This article is 16 years old. Images might not display.
And while the majority of Australian iron ore producers and hopefuls have their eyes firmly fixed on China and India, a Western Australia-based explorer and miner will be looking towards the Middle East and South-East Asia when it starts production in 2010-2011.
If statistics are of any value in the global iron industry then the growth figures for direct reduced (DR) pellets in the Middle East are pure gold.
In 2006 the consumption of DR pellets in the Middle East was 6 million tonnes per annum. With the development of the region and the growth in electric arc furnaces, the estimated consumption for 2008 is 17Mtpa, rising to 35Mtpa in 2012 and 45Mtpa by 2015.
Grange Resources non-executive chairman Anthony Bohnenn has no doubts that his company's Southdown magnetite project near Albany, Western Australia is perfectly positioned to take advantage of this growth.
"We have one of the most advanced projects in Australia, an outstanding resource plus excellent infrastructure," he told RESOURCESTOCKS.
"It would be very different for a company wanting to set up a mine in the Pilbara.

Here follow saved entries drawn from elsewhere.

Calculated properties

orthorhombic YTa2O5N (Pnma), ion: Cu, by: interstitial, directions: 1 by a search for hops corrected in HSE06 (with a learned potential, which alone relaxed some or all structures) => migration barrier for interstitial Cu along the easiest path, by HSE06 1.89 eV
trigonal NaLi11Cu5AuSn6 (P3m1) by r²SCAN+rVV10 => volume 16 Å³/atom
monoclinic TlCuZn10S12 (Cm) by r²SCANh => calculated band gap 1.3 eV
triclinic Ca6La6BiGa17O6S36 (P1) by DFT-HSE06 => net magnetic moment 0.0 μB/atom
ZnBe2S3 (Fdd2) by DFT-HSE06 => calculated band gap 4.1 eV
cubic Li4Pt7As6 (Im-3m) by DFT-r2SCAN (remark: with spin-orbit coupling) => energy above competing phases 34 meV/atom
orthorhombic Sc2ZrNi4Si4 (Immm) by DFT-r2SCAN => formation energy -0.9 eV/atom
monoclinic BaCaPd3PtTl2In2 (Pm) by DFT-PBEsol => volume 24 Å³/atom
SrBe4O5 (C2) by DFT-HSE06 => calculated band gap 6.0 eV
trigonal Cs2Sc5Cu6Sn6 (P3m1) by r²SCAN+rVV10 => mean surface energy of the equilibrium shape 0.34 J/m², share of the equilibrium shape on its main form of face 79 %, flatness of the equilibrium shape 7.27, elongation of the equilibrium shape 1, sphericity of the equilibrium shape 0.52, formation energy of a 5 nm particle -0.369 eV per atom
Rh3Cu2Al4 (I4/mmm), (112) surface by DFT-r2SCAN => work function 4.7 eV
triclinic Li18Cd11Sn9AsHS39 (P1) by DFT-r2SCAN => density 3.43 g/cm³, energy above competing phases 29 meV/atom, cohesive energy 3.35 eV/atom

We ran LDA on the (001) α-zirconium monosilicide surface (10.6-Å-thick slab) and found that its average DOS within approximately ±0.2 eV of the Fermi level is 0.719 states/eV per atom.

When Mg1 Zr1 (space group R-3m, rhombohedral) is calculated with r²SCAN+rVV10, the average DOS within approximately ±0.2 eV of the Fermi level is 0.550 states/eV per atom and the Fermi-surface average of v_F is 4.467 10⁵ m/s.

When MoCrC2 (space group P-3m1) is calculated with PBEsol, the average DOS within approximately ±0.2 eV of the Fermi level is 0.443 states/eV per atom, the Fermi-surface average of v_F is 3.046 10⁵ m/s, the Voigt–Reuss–Hill shear modulus is 243.3 GPa, the Young's modulus (Voigt–Reuss–Hill average) is 595.4 GPa, the second-order elastic constant C11 is 581.1 GPa and the second-order elastic constant C12 is 202.6 GPa.

We ran AM05 on PbGe (space group F-43m) and found that its average DOS within approximately ±0.2 eV of the Fermi level is 0.191 states/eV per atom and its Fermi-surface average of v_F is 7.926 10⁵ m/s.

We ran PBE+D3(BJ) on a freestanding sheet of Al1 Ta1 Te4 (space group P2/m, monoclinic) (1L) (remark: doubtful: the k-mesh, or the interpolation on it, may be too coarse) and found that its average DOS within approximately ±0.2 eV of the Fermi level is 0.267 states/eV per atom.

When the (010) dinickel silicide surface (space group Pnma, orthorhombic) (5.6-Å-thick slab) is calculated with PBE, the average DOS within approximately ±0.2 eV of the Fermi level is 0.617 states/eV per atom.

We ran PBE on N3 Ti2 Zr1 (space group I4/mmm, tetragonal) and found that its average DOS within approximately ±0.2 eV of the Fermi level is 0.371 states/eV per atom.

We ran PBE on the (110) C4 Hf2 Nb1 Ta1 surface (space group P4/mmm, tetragonal) (6.8-Å-thick slab) (remark: doubtful) and found that its average DOS within approximately ±0.2 eV of the Fermi level is 0.259 states/eV per atom.

When the (110) surface of MgAg2La (space group Fm-3m) (10.1 Å film) is calculated with revPBE, the average DOS within approximately ±0.2 eV of the Fermi level is 0.789 states/eV per atom.

We ran PBEsol on the (110) CaF2-type PtGa2 surface (8.4-Å-thick slab) and found that its average DOS within approximately ±0.2 eV of the Fermi level is 0.375 states/eV per atom.

When a freestanding sheet of Cu1 O2 Sn1 (space group P4mm, tetragonal) (1L) is calculated with LDA+U (remark: doubtful), the average DOS within approximately ±0.2 eV of the Fermi level is 0.305 states/eV per atom.

We ran PBE on the (0001) Ga2 Li3 surface (space group R-3m, rhombohedral) (13.8-Å-thick slab) (remark: doubtful) and found that its average DOS within approximately ±0.2 eV of the Fermi level is 0.374 states/eV per atom.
Ca<sub>4</sub>Au<sub>5</sub>In (space group P4/mmm, No. 123) | r²SCAN | unscreened free-electron (Drude) plasma energy 5.50 eV | lowest of the three principal unscreened plasma energies 4.48 eV | lowest plasmon excitation energy 10.95 eV | −ε<sub>1</sub>/ε<sub>2</sub> at 633 nm 0.90 | solar absorptance α<sub>s</sub> (opaque) 28 % | daylight transmission at 10 nm thickness 40 %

Calculated properties

* Ga3SeS [P2/m]: WC near-Fermi-level density of states (DOS, window half-width ≈ 0.2 eV) 0.268 states/eV per atom
* InGaPSb [P3m1], -3% biaxial strain in the (0001) plane, other dimensions held: hybrid DFT (HSE06) near-Fermi-level density of states (DOS, window half-width ≈ 0.2 eV) 0.080 states/eV per atom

crystal & symmetry & system & functional & remark & ²⁹Si Fermi contact term [MHz] & axial component b of the ²⁹Si hyperfine tensor (A∥ = a + 2b) [MHz] \\
\hline
silicon-I & - & B–vacancy complex (BSi–VSi), charge 0, spin 1/2, about Cs symmetry, nucleus: Si with 4 Si at 2.35 to 2.36 Å, 3.81 Å from the atom with the most spin, mean of 2 alike & DD-PBE0 on HSE06 geometries & the isotropic part lacks core polarization & -26.4 & -4.42 \\
4H-silicon carbide & P63mc, no. 186 & B-on-C substitution (BC), 4H polytype, charge 0, spin 1/2, on the quasi-cubic site of C, about C1 symmetry, nucleus: Si with 3 C at 1.87 to 1.90 Å and 1 B at 1.99 Å, 1.99 Å from the atom with the most spin & PBEsol on HSE06 geometries & the isotropic part lacks core polarization & -24.0 & -13.8 \\
beta-silicon nitride & - & Ge–O complex (Ge_Si–O_i), charge -1, spin 1/2, about C1 symmetry, nucleus: Si with 4 N at 1.72 to 1.75 Å, 2.98 Å from the atom with the most spin & r²SCAN on HSE06 geometries & this charge is never the stable one; the isotropic part lacks core polarization & 1.58 & -0.59 \\
α-quartz silicon dioxide & - & Fe at an interstitial site (Fe_i), charge +2, spin 2, about C1 symmetry, nucleus: Si with 4 O at 1.60 to 1.68 Å, 3.6 Å from the atom with the most spin & DD-PBE0 on HSE06 geometries & the isotropic part lacks core polarization & -0.99 & -0.36 \\
sinoite (disilicon dinitride oxide) & - & Si vacancy (VSi), charge -1, spin 1/2, about C1 symmetry, nucleus: Si with 1 O at 1.63 Å and 3 N at 1.71 to 1.74 Å, 1.71 Å from the atom with the most spin, the lower in isotropic coupling's size of 2 such & r²SCAN on HSE06 geometries & this charge is never the stable one; the isotropic part lacks core polarization & 32.5 & -1.17 \\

Apart from the isolation and limited infrastructure, some have the added government commitment to build a pellet plant in Australia in order to start mining.
"We are located about 90 kilometres northeast of Albany with a magnetite deposit about 12 kilometres in length and a resource base of 479.1 million tonnes containing 37.3 percent magnetite grading 69.2 percent Fe [iron] within the western 6 kilometres of the deposit.
"The magnetite resource within the western section of the deposit is sufficient to support the planned production rate of 6.6 million tonnes per year for 22 years.
"With the 6 kilometre eastern section added to the inventory, we expect to double the resource and anticipate that our mine life will approach 35 years.
That size makes us a significant player in the magnetite market and presents an opportunity to consider expansions to the mining rate."
Bohnenn's optimism is understandable, especially since the company has now successfully negotiated the acquisition of the exploration licence containing the eastern 6km of the deposit from Rio Tinto Exploration.
The deal cost $1 million cash plus a series of shares and options which still made the investment cheap when compared with some recent transactions. It is estimated that Grange paid only 15c a tonne to possibly double its resource while Citic Pacific of Hong Kong paid 26c a tonne in a recent Pilbara deal and MGX sold its interest in Asian Iron Holdings for about 30c a tonne.
If the company has any problem with its Southdown project it is the same problem many miners complain about in Western Australia - the lengthy project approvals of the state government bureaucracy.
Grange Resources commenced its bankable feasibility study in January 2005 and three years later it is still endeavouring to get finalisation on a public environmental review (PER), which was published and released for public comment in February 2007.
But the company has none of the problems associated with some iron ore projects in WA, which have to face isolation from road, rail, power and water resources, not to mention deepwater ports.
The Southdown project is ideally located in the South-West of WA close to a range of facilities, including the magnificent port of Albany.